Driven by network native RVN token, the open source proof-of-work project operates similarly to Ethereum and ERC-20 through the use case of token issuance, however, it remains true to highly decentralised ideals boasting an ASIC-resistant hashrate (X16R) that protects everyday GPU-miners.
Speaking to Coin Rivet, Tron Black – Ravencoin’s lead developer and a co-founder, outlined the reasons for the halving.
“The first Ravencoin halving is when the software begins making RVN more rare by reducing supply,” he explained.
“The halving is the opposite of money printing induced inflation, this is the first and largest RVN supply cut in Ravencoin’s history.”
The second Ravencoin halving event will be in 2026.
Markets have seen tentative price action in response, with anticipation and excitement about the event driving a 13% rally on January 3.
Typically halving events can drive substantial rallies. Indeed, the Bitcoin (BTC) bull run in 2021 is credited to a halving event – and similarly a Vertcoin (VTC) halving event last year posted a 30% pump.
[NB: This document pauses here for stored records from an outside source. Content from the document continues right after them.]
DFT results

siderite (FeCO₃) [R-3c] by GGA-PBEsol => volume per atom 9.4 Å³/atom; vs expt.: volume 9.75 Å³/atom (diffraction)
ordered Si₀.₅Ge₀.₅ [Pmma], under 6 GPa pressure by SCAN => volume per atom 20.1 Å³/atom
orthorhombic GeS, ε_[001] = +2%, uniaxial by rev-vdW-DF2 => volume per atom 21.0 Å³/atom; vs expt.: unstrained GeS (Pnma): volume 20.54 Å³/atom (diffraction)
Sr2SnTiO6 [I4/m] by rigid-ion Morse (force field) (remark: doubtful) => volume per atom 12.7 Å³/atom
WMoO2S2 [P-6m2], +1% biaxial strain in the (0001) plane by PBE+D3(BJ) => volume per atom 14.5 Å³/atom
BiNbBr₈ [C2/m], under biaxial strain of +1.5% in the (001) plane by PET-OMat-S+D3(BJ) (machine-learned potential) => volume per atom 33.1 Å³/atom
Ru [Fm-3m] by LDA => volume per atom 13.2 Å³/atom; vs expt.: Ru (P63/mmc): volume 13.55 Å³/atom (diffraction)
antiperovskite La₃AlN by MACE-MPA-0 (machine-learned potential) => volume per atom 25.9 Å³/atom
AgLaF4 [P-6m2] by SevenNet-0 (machine-learned potential) => volume per atom 13.8 Å³/atom
Ca3SnNb2O9 [P-3m1] by GGA-PBEsol => volume per atom 14.3 Å³/atom
diamond-cubic Ge by r²SCAN => volume per atom 22.9 Å³/atom; vs expt.: volume 22.64 Å³/atom (298 K, diffraction)
Re3Mn3In2C2 [P-4m2] by MACE-MPA-0 (machine-learned potential) (remark: not the ground state) => volume per atom 13.4 Å³/atom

{"compound": "TlIBr2", "space_group": "R-3m", "method": "r2SCAN+rVV10 shifted to the HSE06 gap", "calculated optical absorption onset relative to E_g [eV]": 0.37, "absorption threshold for vertical transitions at α = 10 μm⁻¹ [eV]": 2.74, "direct absorption coefficient at 589 nm [per μm]": 0.00, "maximum theoretical PV efficiency for a 0.5-micrometer-thick absorber (direct absorption only) [%]": 8.2}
Computed values

## NbP [P-6m2]
PBE results
volume: 16.1 Å³/atom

Calculated properties

formula, symmetry, system, method, vacuum work function [eV]
HfNb2Te6, "C2/m, no. 12", "two-dimensional (2D) nanosheet, 1L", HSE06+D3(BJ), 4.90
C3NbTaTi2, "R3m, no. 160", "(11-20) surface, film thickness 6.2 Å", PBEsol, 3.61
First-principles data

- amorphous Si4O5N2, one NO molecule, at one cell's lowest site, centred 2.69 Å from the nearest atom of the undisturbed glass, closest contact N to O 2.72 Å: r2SCAN on r2SCAN+rVV10 geometries (remark: not checked against measurements; a learned potential made the glass; the search can miss sites where the gas takes an electron or reacts) ΔE_sol (free gas → dissolved state, negative if exothermic) -0.01 eV
- cubic Ta [Im-3m, No. 229], self-supporting film (orientation (110), thickness 1.17 nm), 5 atomic planes, ordered array of 6.5 N adatoms per nm² on the upper surface, at 300 K, current flow in the [1-1-1] direction: r2SCAN (remark: not checked against measurements) conductance per unit width in the ballistic limit (Fermi energy shifted by -0.2 eV) 16.0 G₀/nm, conductance per unit width in the ballistic limit (Fermi energy shifted by -0.1 eV) 15.3 G₀/nm, conductance per unit width in the ballistic limit (Fermi energy shifted by +0.1 eV) 14.6 G₀/nm, conductance per unit width in the ballistic limit (Fermi energy shifted by +0.2 eV) 14.7 G₀/nm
crystal	symmetry	case	experiment	method	remark	result
O$_2$Zr	P4$_2$/nmc	sheared by +1.5% between the [001] and [100] axes	-	rigid-ion Morse (force field)	doubtful: this method may have relaxed the cell to another structure than the given one	lowest q = 0 optical phonon frequency ν$_{opt}$ (minus sign if imaginary) 205.7 cm⁻¹
HfSeSi	P4/nmm	under biaxial strain of +1% in the (001) plane	-	GGA-PBEsol	-	ε$_{zz}$ (z normal to the (001) plane) -0.823 %
h-BN	P63/mmc	-1.6% uniaxial strain along [1-100]	-	LDA	-	ΔE vs. the undeformed cell 6.122 meV atom⁻¹; σ (uniaxial, tension positive) -14.02 GPa
ordered In$_{0.5}$Ga$_{0.5}$N	P3m1	under biaxial strain of +2% in the (0001) plane	In0.5Ga0.5N (alloy, wurtzite, P63mc): band gap = 1.75 eV (film, 295 K, optical absorption)	LDA	-	calculated smallest valence-to-conduction band gap at the same k-point 0.171 eV
AgMo	Cmmm	under biaxial strain of -2.4% in the (100) plane	-	GGA-PBEsol	doubtful	ΔE vs. the undeformed cell 2.324 meV atom⁻¹
MgZnTe2	P-4m2	-	-	PET-MAD-S 1.6 (machine-learned potential)	-	formation energy from the elements -0.83 eV/atom
In$_2$O$_3$	P$\bar{3}$m1	-	In2O3 (cubic bixbyite, Ia-3): band gap = 2.7 eV (single crystal, photoemission)	GW (G0W0@PBE)	-	calculated smallest valence-to-conduction band gap at the same k-point 0.927 eV
MnFeCoPd	Amm2	-1.5% biaxial strain in the (001) plane	-	GGA-PBE	-	first-shell Mn bond distance (max.) 3.098 angstrom; ε$_{zz}$ (z normal to the (001) plane) 1.189 %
| formula | space group | system | method | remark | on-site IFC of As (softest axis) [eV/Å²] | on-site force constant of As along the intermediate principal axis [eV/Å²] | As self-force constant along the stiffest principal axis [eV/Å²] |
|---|---|---|---|---|---|---|---|
| indium gallium zinc oxide (ZnInGaO4) | No. 160 | substitutional As on the In site, ordered cell, defect charge +2 | DFT-HSE06 | its small supercell probably lowers the symmetry | 24.8 | 30.8 | 30.9 |
| wurtzite GaN | P63mc | As on Ga's site, charge +2 | DFT-PBEsol | - | 30.0 | 31.3 | 31.3 |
First-principles data

rhombohedral Ba3FeNiO6 [R-3c] / PBE+U / cell parameter a: 10.20 Å / cell parameter along the c axis: 11.05 Å
Ge4SeS3 [R3m] / DFT-PBE / cell parameter a: 7.697 Å / cell parameter along the c axis: 10.15 Å / density ρ: 4.454 g/cm3 / average nearest-neighbor distance ⟨d_NN⟩: 2.556 Å
CaCl2 [P42/mnm] / DFT-r2SCAN / calculated smallest direct gap: 5.946 eV; vs experimental value: CaCl2 (Pnnm): band gap 10.5 eV (single crystal, XPS and quantum yield)
trigonal ordered Ge0.75Si1.25C [P3m1], at 3 GPa / DFT-PBE (remark: doubtful: the k-mesh, or the interpolation on it, may be too coarse) / relative volume variation: -3.059 %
Calculations on a substitutional Ga impurity at the In site in hexagonal indium aluminum carbide InAl2C (space group P6_3/mmc) (sublattice concentration 1/8) with PBEsol yield a ΔE_sub of -0.13 eV. With MS0, we obtain for a substitutional Si impurity at the B site (site 6 of 6) in monoclinic As5B6Sb (space group Pm) (sublattice concentration 1/24) (remark: doubtful: it includes the strain energy of another functional's geometry) a ΔE_sub of 2.10 eV. Calculations on a substitutional Ni impurity at the Zn site in hexagonal hafnium zinc indium nitride Hf4ZnInN2 (space group P-6m2) (sublattice concentration 1/4) with PBEsol yield a ΔE_sub of 0.35 eV. Calculations on W substituting for Zr in ZrS (space group I41md) (1 in 18) with r2SCAN+D3(BJ)-ATM yield a ΔE_sub of 4.52 eV.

In an effort to find out what Ravencoin’s halving event could mean for the project, Coin Rivet spoke to leading community influencer Leon Ravencoin about his expectations for the event.
“I couldn’t be more happy for the upcoming Ravencoin halving, the global Ravencoin ecosystem is rapidly expanding and the Ravencoin community pipeline is full of projects for 2022,” he explained.
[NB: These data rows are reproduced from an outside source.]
Calculated properties

CdIn2SeS3 (No. 44) was studied in DFT (r2SCAN), where its theoretical density equals 5.10 g/cm^3, its decomposition energy (negative if stable) equals 13 meV atom⁻¹ and its E_coh per atom equals 3.25 eV atom⁻¹.
the Os-Rh-Ir compound Os4RhIr4 (No. 139) was studied in DFT-PBE, where its theoretical density equals 20.96 g/cm^3, its decomposition energy (negative if stable) equals 26 meV atom⁻¹, its E_coh per atom equals 7.62 eV atom⁻¹ and its density of states at the Fermi level equals 0.80 per eV per atom.
Ba3SrB8O16 (No. 13) was studied in r²SCAN+rVV10, where its theoretical density equals 3.74 g/cm^3, its decomposition energy (negative if stable) equals 25 meV atom⁻¹ and its E_coh per atom equals 6.66 eV atom⁻¹.
CrAsS4 (No. 12) was studied in DFT-PBE, where its theoretical density equals 2.84 g/cm^3, its decomposition energy (negative if stable) equals 118 meV atom⁻¹ and its E_coh per atom equals 3.50 eV atom⁻¹.
Within DFT (r2SCAN), the potassium tantalum oxide K4Ta6O17 (No. 38) is found to have a theoretical density of 7.13 g/cm^3, a decomposition energy (negative if stable) of 32 meV atom⁻¹ and an E_coh per atom of 6.64 eV atom⁻¹.
Within DFT (r2SCAN), FeSbAs (Pmn21) is found to have a theoretical density of 7.61 g/cm^3, a decomposition energy (negative if stable) of 62 meV atom⁻¹, an E_coh per atom of 3.37 eV atom⁻¹ and a density of states at the Fermi level of 0.29 per eV per atom.
the gadolinium aluminum fluoride GdAlF6 (No. 225) was studied in DFT-PBE, where its theoretical density equals 3.70 g/cm^3, its decomposition energy (negative if stable) equals -4 meV atom⁻¹ and its E_coh per atom equals 5.55 eV atom⁻¹.
the cobalt vanadium oxide CoVO3 (No. 9) was studied in r²SCAN+U, where its theoretical density equals 5.29 g/cm^3 and its decomposition energy (negative if stable) equals 59 meV atom⁻¹.
Within DFT (r2SCAN), Zn3Si2S7 (No. 136) is found to have a theoretical density of 3.09 g/cm^3, a decomposition energy (negative if stable) of 8 meV atom⁻¹ and an E_coh per atom of 3.73 eV atom⁻¹.
the Sr-Zn-Tl compound SrZnTl (No. 194) was studied in DFT (r2SCAN), where its theoretical density equals 7.18 g/cm^3, its decomposition energy (negative if stable) equals 45 meV atom⁻¹, its E_coh per atom equals 2.14 eV atom⁻¹ and its density of states at the Fermi level equals 0.48 per eV per atom.
Within DFT-PBE, barium chromate (No. 11) is found to have a theoretical density of 4.36 g/cm^3, a decomposition energy (negative if stable) of 37 meV atom⁻¹ and an E_coh per atom of 5.50 eV atom⁻¹. In experiments on BaCrO4 (orthorhombic, Pnma), the density is 4.498 g/cm³ (288 K).
Within r²SCAN+rVV10, LiSrSbF6 (No. 31) is found to have a theoretical density of 4.23 g/cm^3 and an E_coh per atom of 4.42 eV atom⁻¹.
Simulation summary

Compound, Space group, Theory, Remark, Total magnetic moment per atom [Bohr magnetons per atom]
BiCeSe2F2, R-3m, r2SCAN+rVV10, the magnetic order is undecided, 0.17
Zn4BeTe5, I-4, r2SCAN+rVV10, -, 0.00
PdRb2H2, I4/mmm, r2SCAN, -, 0.00
NbMnF6, P-1, r2SCAN+U, -, 0.00
Re3Ta, Pm-3n, PBE, -, 0.00
CoNiTlSe2, I-4m2, r2SCAN+rVV10, -, 0.00
Li3Co2Fe2O8, C2/m, PBE+U, -, 0.00
FeMn3Sb4, Cmce, r2SCAN, -, 1.72
sodium iodide, Fm-3m, PBE, -, 0.00
Mn2Ca3SrO8, P4mm, r2SCAN+U, -, 0.00
potassium monoxide, I41/amd, r2SCAN, -, 0.00
rhombohedral Sb2Te3, R-3m, r2SCAN+D4, -, 0.00
InPt2La, P63/mmc, r2SCAN, -, 0.00
BaZnC2O6, R-3m, r2SCAN, -, 0.00
IrCr2N, P-3m1, r2SCAN, -, 0.00
CoNi4As2, Pnnm, r2SCAN, -, 0.00
PdK2Br5, P4/mcc, r2SCAN+rVV10, -, 0.00
Co17Zr2, R-3m, r2SCAN, -, 1.45
LiBaBF6, P21, PBE, -, 0.00
SbBO3, Pbcm, r2SCAN+rVV10, -, 0.00
cubic BiRb3, -, r2SCAN, -, 0.00
spinel VMg2O4, -, r2SCAN, -, 0.00
NaPbO2H, P4/nmm, r2SCAN+rVV10, -, 0.00
LiBH4, Pnma, r2SCAN, -, 0.00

Simulation summary

We ran TPSS on Y2HfGeO7 (Cm) and found that its calculated min. direct gap is 4.733 eV.
When the (100) face of TaAlO4 (I-4m2) (7.6 Å film) is calculated with HSE06@PBE, the calculated min. direct gap is 5.303 eV.
When a (100) slab of ZrO2 (about 9 Å thick, with Hf for the outermost Zr) is calculated with HSE06@PBE, the calculated min. direct gap is 5.072 eV.
We ran DFT-LDA on the (11-20) face of In3AsSb2 (P3m1) (9.0 Å film) and found that its calculated min. direct gap is 0.756 eV.
We ran DFT-LDA on the (11-20) face of VGaC2 (R3m) (9.9 Å film) and found that its calculated min. direct gap is 0.682 eV.
When the (11-20) surface of rhombohedral CsGeCl3 (R3m) (7.7 Å film) is calculated with GLLB-SC, the calculated min. direct gap is 5.021 eV.
When the (11-20) face of h-WO3 (P6/mmm) (8.6 Å film) is calculated with BLYP, the calculated min. direct gap is 0.702 eV. When bulk WO3 (P21/c) is measured, the smallest direct gap is 3.5 eV (direct optical gap, photoelectrochemical).
We ran HSE06@PBE on the (10-10) face of LuF3 (P-3m1) (10.1 Å film) and found that its calculated min. direct gap is 9.275 eV.
We ran PBE0@PBE on the (100) face of AlInO3 (C2/m) (6.3 Å film) and found that its calculated min. direct gap is 4.994 eV.
We ran PBE0@PBE on beta-GaSe and found that its calculated min. direct gap is 2.300 eV. Experimentally, GaSe (P63/mmc) has a smallest direct gap of 1.97 eV (powder, diffuse reflectance).
When SnSiO4 (P-42_1m) is calculated with GGA-PBEsol, the calculated min. direct gap is 2.022 eV.
When AlAuSe2 (Pmn2_1) is calculated with GLLB-SC, the calculated min. direct gap is 0.948 eV.
When a sheet of PbSnO2 (P21/m) (1 layer) is calculated with HSE06@PBE, the calculated min. direct gap is 3.540 eV.
When the (100) face of tetragonal HfO2 (12.4 Å film) is calculated with HSE06@PBE, the calculated min. direct gap is 5.295 eV. Experimentally, bulk HfO2 (monoclinic, P21/c) has a smallest direct gap of 5.61 eV (powder, 300 K, diffuse reflectance).
When a 2D sheet of GeTe (Ibam) (1 layer) is calculated with HSE, the calculated min. direct gap is 1.079 eV.
We ran HSE on a (110) slab of InAs (about 11 Å thick, with P for the outermost As) and found that its calculated min. direct gap is 1.312 eV.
Simulation summary

1. P/Mo(110) (single adatom): r2SCAN+rVV10 minimum adatom–Mo distance in the ground-state adsorption geometry 2.37 Å, adatom height at the lowest-energy site, relative to the outermost atom of the clean surface 1.70 Å, atoms-in-molecules (AIM) charge at the lowest-energy site -0.83 e, absolute Hirshfeld spin moment of the adatom at its most stable site 0.00 μ_B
Q: What does r²SCAN+rVV10 give for MgNiAl<sub>6</sub>V<sub>6</sub>O<sub>24</sub>(AsO<sub>4</sub>)<sub>2</sub> (R3)?
A: The volume is 12 Å³ per atom.

Q: What does r²SCAN+rVV10 give for Mg2SnSiN4 (Pc)?
A: The volume is 12 Å³ per atom.

Q: What does r²SCAN give for TmPt9Sn2 (P-3m1)?
A: The volume is 16 Å³ per atom.

Q: What does HSE give for trilithium tantalate (P2/c)?
A: The volume is 9 Å³ per atom.
In experiments on it, the volume is 9.40 Å³/atom (diffraction).

Q: What does r²SCAN give for Ti<sub>2</sub>RuIr<sub>2</sub>Si<sub>2</sub> (I-42d)?
A: The volume is 15 Å³ per atom.

Q: What does HSE give for enargite Cu<sub>3</sub>AsS<sub>4</sub>?
A: The volume is 18 Å³ per atom.
Experimentally, Cu3AsS4 (Pmn21) has a volume of 18.27 Å³/atom (diffraction).

Task: estimate the r²SCAN result for LaLu<sub>2</sub>O<sub>3</sub>N (Pnma).
Answer: volume 14 Å³ per atom

Q: What does r²SCAN+rVV10 give for Rb<sub>2</sub>LuHfO<sub>3</sub>N (Pnma)?
A: The volume is 16 Å³ per atom.

Task: estimate the r²SCAN result for Pr<sub>7</sub>Ni<sub>3</sub> (P6<sub>3</sub>mc).
Answer: volume 28 Å³ per atom

Q: What does HSE give for ordered In<sub>0.5</sub>Al<sub>0.5</sub>N (Pna2<sub>1</sub>)?
A: The volume is 13 Å³ per atom.

Q: What does r²SCAN give for PbSi<sub>31</sub> (I-43m)?
A: The volume is 21 Å³ per atom.

Task: estimate the r²SCAN+U result for 1T-MnO2 (P-3m1).
Answer: volume 11 Å³ per atom
Measurements on MnO2 (P42/mnm) find a volume of 9.24 Å³/atom (diffraction).

Task: estimate the r²SCAN result for CuVMo<sub>3</sub>S<sub>8</sub> (Pnnm).
Answer: volume 18 Å³ per atom

Task: estimate the r²SCAN result for Sc2TaRe3 (R-3m).
Answer: volume 18 Å³ per atom

Task: estimate the r²SCAN result for Y<sub>2</sub>TaO<sub>4</sub>(PO<sub>4</sub>) (I-4m2).
Answer: volume 13 Å³ per atom

Q: What does r²SCAN give for BaAg<sub>2</sub>SiSe<sub>3</sub>S (Cm)?
A: The volume is 25 Å³ per atom.

Task: estimate the r²SCAN result for Sm<sub>2</sub>Th<sub>2</sub>UO<sub>10</sub> (R-3m).
Answer: volume 14 Å³ per atom

Q: What does r²SCAN give for SrZnAsH (P4/nmm)?
A: The volume is 19 Å³ per atom.

Q: What does r²SCAN+D4 give for Li<sub>2</sub>BiAsS<sub>4</sub> (P2<sub>1</sub>)?
A: The volume is 22 Å³ per atom.

Task: estimate the r²SCAN result for Ba2Zn(BO3)2 (C2/m).
Answer: volume 13 Å³ per atom
In experiments on Ba2Zn(BO3)2 (Pca21), the volume is 15.12 Å³/atom (diffraction).

Q: What does r²SCAN give for Ba8Zn9Al2Si35 (R3)?
A: The volume is 21 Å³ per atom.

Task: estimate the r²SCAN result for YBiMg2O6 (R3).
Answer: volume 12 Å³ per atom

Task: estimate the r²SCAN result for C8CsO2P4Se6Ta16 (P-6m2, #187).
Answer: volume 18 Å³ per atom

Task: estimate the r²SCAN+rVV10 result for ordered Mg<sub>0.5</sub>Cd<sub>0.5</sub>Te<sub>0.25</sub>Se<sub>0.75</sub> (C2).
Answer: volume 29 Å³ per atom

Q: What does r²SCAN give for NbNi<sub>5</sub> (F-43m)?
A: The volume is 12 Å³ per atom.

Q: What does r²SCAN+rVV10 give for ordered Sn<sub>0.75</sub>Si<sub>0.25</sub>Se (Pmc2<sub>1</sub>)?
A: The volume is 26 Å³ per atom.

Task: estimate the r²SCAN+rVV10 result for GdW<sub>3</sub>(N<sub>3</sub>)<sub>24</sub> (P3).
Answer: volume 15 Å³ per atom

Task: estimate the r²SCAN+U+rVV10 result for NiMo<sub>2</sub>O<sub>7</sub> (P2/c).
Answer: volume 11 Å³ per atom

Task: estimate the r²SCAN+rVV10 result for InTh<sub>3</sub>Te<sub>2</sub> (Cmcm).
Answer: volume 31 Å³ per atom

Q: What does r²SCAN+U give for Li<sub>4</sub>Mn<sub>2</sub>TiSnO<sub>8</sub> (P222<sub>1</sub>)?
A: The volume is 10 Å³ per atom.

Q: What does r²SCAN give for ordered Ba<sub>0.5</sub>Sr<sub>0.5</sub>ScRh<sub>2</sub> (P4/mmm)?
A: The volume is 20 Å³ per atom.

Task: estimate the r²SCAN+rVV10 result for Pb<sub>6</sub>Y<sub>2</sub>HfSn<sub>2</sub>Te<sub>13</sub> (P-1).
Answer: volume 34 Å³ per atom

“It’s a perfect time for Ravencoin code to tighten the mining rewards – half of all Ravencoin ever to be created are now in circulation.
“The halving reduces new Ravencoin by 3.6 million per day or about 1.3 billion a year – a huge reduction in new Ravencoin which should over time increase the price of Ravencoin.”
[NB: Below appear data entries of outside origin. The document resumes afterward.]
First-principles data

Formula & Symmetry & Case & Theory & Remark & Result & measured \\
\hline
La31Cr & Pm-3m & - & DFT-PBEsol & - & formation energy from the elements 0.05 eV per atom & - \\
Cs$_2$NiSb$_2$ & Cmcm, no. 63 & (010) slab & the study of adsorption in HSE06 (starting from r2SCAN's structures) & at this coverage & HSE06-calculated hydrogen adsorption energy ΔE_H 0.827 eV; atomic hydrogen adsorption energy minus CO adsorption energy with the HSE06 hybrid functional 0.97 eV & - \\
Li$_2$AuGe & F-43m, no. 216 & - & r2SCAN+rVV10 & - & mean atomic volume 14.5 A^3/atom & volume 14.68 Å³/atom (diffraction) \\
CuRh$_2$O$_4$ & I4$_1$/amd, no. 141 & - & DFT-r2SCAN & - & ρ$_{calc}$ 7.26 g/cm³; energy relative to the most stable decomposition products 18 meV/atom; E$_{coh}$ 4.57 eV per atom; density of states at the Fermi level 0.33 per eV per atom & - \\
ordered CuIn$_{0.5}$Al$_{0.5}$Te$_2$ & I-4, no. 82 & (110) slab & r2SCAN+rVV10 & - & E$_{surf}$ 0.50 J m⁻² & - \\
Zr8C3N2 & C2/m & - & DFT-r2SCAN & - & magnetic moment 0.00 μ_B/atom & - \\
CaYScO$_4$ & Pnma, no. 62 & - & DFT-HSE06 & - & formation energy from the elements -3.49 eV per atom & - \\
Dy$_2$Ni$_3$Si$_5$ & Ibam, no. 72 & - & DFT-r2SCAN & - & incompressibility 146 GPa & - \\
La$_3$CuSn$_2$ & Pnma, no. 62 & - & DFT-PBEsol & - & formation energy from the elements -0.62 eV per atom & - \\
MgSc$_2$Si$_2$O$_8$ & P2$_1$/c, no. 14 & - & DFT-r2SCAN & - & magnetic moment 0.00 μ_B/atom & - \\
Na$_2$SnTeO$_6$ & P2$_1$/c, no. 14 & - & DFT-r2SCAN & - & formation energy from the elements -1.66 eV per atom & - \\
TaOs3 & Pm-3m & (111) surface & DFT-r2SCAN & - & E$_{surf}$ 2.71 J m⁻² & - \\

{"compound": "mercury(II) molybdate", "space_group": "P2/c, No. 13", "method": "B3PW91", "computed band gap E_g [eV]": 3.3}
{"compound": "B4Al3NAs6", "space_group": "R3m", "method": "PET-OMat-S (machine-learned potential)", "cell volume per atom [Å³ per atom]": 17}
{"compound": "YZrGe", "space_group": "P4/nmm, No. 129", "method": "optB88-vdW", "remark": "doubtful: it includes the strain energy of another functional's geometry", "ΔH_f [eV/atom]": -0.7}
{"compound": "Ca3CoC4", "space_group": "C2/m, No. 12", "method": "HSE06 hybrid DFT", "DOS within ~0.2 eV of E_F [states/eV per atom]": 0.208}
{"compound": "UCu2Si2", "space_group": "P4/nmm, No. 129", "system": "+2% equibiaxial strain in (100)", "observed": "unstrained UCu2Si2 (I4/mmm): ordered moment = 2 μB (for U, neutron powder diffraction)", "method": "HSE06 hybrid DFT", "DOS within ~0.2 eV of E_F [states/eV per atom]": 0.225, "spin polarization P close to the Fermi level [%]": 20.77, "largest local magnetic moment (spin contribution) [μ_B]": 2.017}
{"compound": "PbRuO3", "space_group": "P21/m", "system": "at 6 GPa", "method": "r2SCAN+D3(BJ)", "remark": "doubtful", "effective mass of electrons [m_0]": 2.66}
{"compound": "H-type La2Si2O7", "space_group": "P-1", "system": "-1.6% uniaxial strain along [010]", "method": "DFT (PBEsol)", "remark": "without LO-TO splitting", "ω_max(Γ) [cm-1]": 1010}
{"compound": "NiTiSb2O8", "space_group": "Cmmm, No. 65", "method": "SevenNet-0 (machine-learned potential)", "modulus of rigidity (Hill average) [GPa]": 81.67, "VRH Young's modulus [GPa]": 210.7, "Poisson's ratio (Hill)": 0.290, "polycrystalline longitudinal sound velocity [km/s]": 6.899, "v_t (polycrystal) [km/s]": 3.754, "elastic-constant Debye temperature T_D [K]": 553.7}
{"compound": "ScAlO3", "space_group": "R-3c", "method": "MACE-MPA-0+D3(BJ) (machine-learned potential)", "remark": "doubtful: the cell is unstable against strain in DFT", "single-crystal elastic constant C11 [GPa]": 197.3, "single-crystal elastic constant C12 [GPa]": 393.9, "single-crystal elastic constant C13 [GPa]": 95.40, "single-crystal elastic constant C33 [GPa]": 302.5, "single-crystal elastic constant C44 [GPa]": 94.17}
{"compound": "W7Co6", "space_group": "R-3m, No. 166", "system": "-2.4% equibiaxial strain in (10-10)", "method": "HSE06 hybrid DFT", "computed band gap E_g [eV]": 0.0}
{"compound": "C8H7BrO2", "space_group": "P-1, No. 2", "method": "rVV10", "remark": "doubtful: the cell isn't fully relaxed", "hole effective mass (harmonic mean over directions) [m_0]": 2.942}
{"compound": "PbHg3S4", "space_group": "P-43m", "method": "rSCAN", "hole effective mass (harmonic mean over directions) [m_0]": 1.402}
{"compound": "C14H8Se2", "space_group": "Pbca, No. 61", "method": "HISS", "computed smallest direct gap [eV]": 3.625, "hole effective mass (harmonic mean over directions) [m_0]": 1.609}
{"compound": "Nb5Te2", "space_group": "I4/mmm, No. 139", "method": "r2SCAN meta-GGA", "DOS within ~0.2 eV of E_F [states/eV per atom]": 0.796}
{"compound": "magnesium orthostannate", "space_group": "C2/m, No. 12", "system": "[100] axis strained by +1.5%, remaining dimensions unchanged", "method": "DFT-LDA", "effective mass of electrons [m_0]": 0.29}
{"compound": "C18H8N4Te2", "space_group": "C2/m, No. 12", "method": "rVV10", "cell volume per atom [Å³ per atom]": 11}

The timing of the halving is significant, and comes amid a critical moment for proof of work technology that could see miners flock to Ravencoin.
“In June, Ethereum plans to transition from proof of work to proof of stake which will end mining on Ethereum – a higher Ravencoin price will help entice many of these thousands of Ethereum miners to transition to Ravencoin further expanding the Ravencoin ecosystem,” added Leon.